The change will be effective from 1 January 2013, and Paul Hatfield, currently chief investment officer, is moving to New York to become president and head of Alcentra’s US operations.
As a result, the Alcentra Group is expected to have approximately $23 billion under management, split between its US and European businesses.
Curtis Arledge, chief executive officer of BNY Mellon Investment Management, said the aim is to deliver distinctive investment results and develop tailored product solutions for clients and consultants.
“Alcentra is positioned as one of the largest, most experienced global credit managers to identify opportunities for our clients. Additionally, at a time when our Standish team continues to excel at delivering multi-sector fixed income performance, we are further deepening their capabilities through this connection. Together, these firms position us well to respond to evolving client demand,” he added.

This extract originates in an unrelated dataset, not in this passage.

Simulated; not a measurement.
{"formula": "C6H4BClF3NO2", "space_group": "C2/c", "property": "Bader charges", "method": {"name": "r²SCAN+rVV10, with Bader's analysis of the density", "program": "our DFT code", "known_error": "In our tests on over 100 crystals, our DFT code's and VASP's mean charges of an element differed by 0.01 e in the median, and by about 0.3 e at most, in perchlorates, where our DFT code's match a calculation with all the electrons."}, "notes": ["Sites are numbered by element in the order of the structure's list, and are given only where an element's atoms differ by 0.05 e or more.", "A Bader charge is not an oxidation state: in a salt it's usually smaller, and in an alloy it also counts how the atoms share the space.", "Our own script averages the atoms' charges, and gives any maximum of the density on a bond between two like atoms of a non-metal or metalloid to those atoms.", "The remaining notes are on the crystal's structure and ground state.", "In a crystal of molecules, the gap in r²SCAN+rVV10 was typically 35 to 45% narrower than by G₀W₀ in our tests."], "values": {"mean_charges_e": {"C": 0.44, "H": 0.38, "B": 2.31, "O": -1.45, "N": -1.31, "Cl": -0.22, "F": -0.67}, "charges_of_unlike_sites_e": {"C1": 1.85, "C2": 0.0, "C3": 0.58, "C4": -0.54, "C5": 0.69, "C6": 0.05, "H1": 0.12, "H2": 0.65, "H3": 0.64, "H4": 0.1}, "mean_basin_volumes_Å3": {"C": 9.0, "H": 3.9, "B": 1.9, "O": 18.9, "N": 15.2, "Cl": 30.8, "F": 14.4}}, "structure": {"cell": {"a": 22.692, "b": 7.721, "c": 9.295, "beta": 93.55}, "sites": [["C", "8f", 0.0336, 0.2392, 0.071], ["C", "8f", 0.0891, 0.1775, 0.1519], ["C", "8f", 0.095, 0.0016, 0.1806], ["C", "8f", 0.1318, 0.2944, 0.208], ["C", "8f", 0.1784, 0.0485, 0.3232], ["C", "8f", 0.1778, 0.2249, 0.2964], ["H", "8f", 0.0629, 0.092, 0.638], ["H", "8f", 0.1255, 0.4914, 0.473], ["H", "8f", 0.1407, 0.28, 0.7963], ["H", "8f", 0.2115, 0.3071, 0.3476], ["B", "8f", 0.131, 0.4992, 0.1871], ["O", "8f", 0.1243, 0.4185, 0.5592], ["O", "8f", 0.1402, 0.4086, 0.8114], ["N", "8f", 0.1393, 0.0622, 0.7655], ["Cl", "8f", 0.2321, 0.0385, 0.9431], ["F", "8f", 0.0123, 0.1329, 0.4068], ["F", "8f", 0.0179, 0.3973, 0.1135], ["F", "8f", 0.038, 0.2458, 0.9269]], "relaxed_in": "r²SCAN+rVV10", "starting_structure": "a measured one from the Crystallography Open Database"}, "ground_state": {"method": "r²SCAN+rVV10", "program": "our DFT code", "energy_above_hull_meV_per_atom": 339, "magnetic_order": "none"}, "notes_on_the_results": {"notes": ["The basins leave out 2% of the cell, where the density is under 0.001 electrons per bohr³.", "The remaining notes are on the crystal's structure and ground state.", "Its volume ends 7% smaller than in the measured structure from which it began. The calculation leaves out thermal and zero-point expansion."]}, "run_times": {"this_property": ["Our DFT code, r²SCAN+rVV10 single point with Bader charges (72 atoms, 50 k-points): 51 s on 16 vCPUs (Intel Xeon)."]}}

David Forbes-Nixon, chairman and chief executive officer of Alcentra said that they firm has seen an increasing number of requests from sophisticated investors for mixed mandates with the flexibility to invest in both loans and bonds in one fund, adding that the change will “significantly enhance” Alcentra’s already strong high yield franchise to take it to the next level.
Standish will continue to leverage the high yield team for its Multi-sector mandates through dual officer arrangements and seek to leverage Alcentra’s bank loan capabilities for its Multi-sector and opportunistic clients.
Des Mac Intyre, Standish’s chairman and chief executive officer commented: “The creation of a deeper bench in sub-investment grade and distressed credit positions us well to respond to market opportunities. At the same time, the way we have structured this arrangement means that our existing clients will continue to benefit from our broad capabilities across both organizations”.